In the world of magic, publicity stunts are nothing new—remember when David Blaine spent 44 days suspended in a glass box above London’s River Thames?—but Dynamo’s MO is as subtle as his tricks are staggering. In 2013, when he appeared to levitate in front of Rio de Janeiro’s Christ The Redeemer statue, he had simply strolled up unannounced and launched himself into the air in front of a crowd of awe-struck tourists. He used the same technique when he “walked” across the Thames in 2011. “I didn’t tell anybody I was going to do it, I didn’t advertise it,” he told The Guardian. “It was about that moment, and anybody who happened to be there got to witness a spectacle that will never happen again. It’s always about keeping that sense of wonder. I get to create little moments of astonishment.”

Ironically, it’s these little moments of astonishment that help sell the trick. In the latter case, hidden cameras show Dynamo walking towards the river in his hoodie, while the people around him go about their business unaware. Then, as he steps on to the surface of the water, they start pointing and chattering, which escalates to open-mouthed bewilderment when they realise the impossibility of what they’re seeing. Dynamo has said before that “misdirection is the biggest part of the trick”, but by approaching the extraordinary so ordinarily he becomes the misdirection himself, and it’s this grounding that makes the magic soar.

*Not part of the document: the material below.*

Simulation summary

Task: estimate the r2SCAN meta-GGA result for SrCa3O4 (Pm-3m).
Answer: lattice thermal conductivity along a at 300 K by the Boltzmann equation in r2SCAN 10.97 W/(m K), lattice thermal conductivity along b at 300 K by the Boltzmann equation in r2SCAN 10.97 W/(m K), lattice thermal conductivity along c at 300 K by the Boltzmann equation in r2SCAN 10.97 W/(m K), free path beyond which half of the heat is carried at 300 K by the Boltzmann equation in r2SCAN 71.3 nm, mean lattice thermal conductivity with one isotope of each element at 300 K by the Boltzmann equation in r2SCAN 11.05 W/(m K) and share of the heat-carrying phonons' scattering that is by four-phonon collisions at 300 K by the Boltzmann equation in r2SCAN 9.3 %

And it’s not just the magic that’s soaring. In 2016, Dynamo became the first-ever magician to play London’s 20,000-capacity 02 Arena, and his next show, The Abandoned Room, takes place this month in a specially built, 96-seat speakeasy in the capital’s Mandrake Hotel. Whatever the venue, Dynamo continues to captivate, because his tricks are not about showing off, but sharing. “Magic’s an emotion that someone feels when they’ve witnessed something amazing,” he said. “I want it be an experience that we have together.”

In other words, if you do spot Steven Frayne on the street, make sure you keep watching.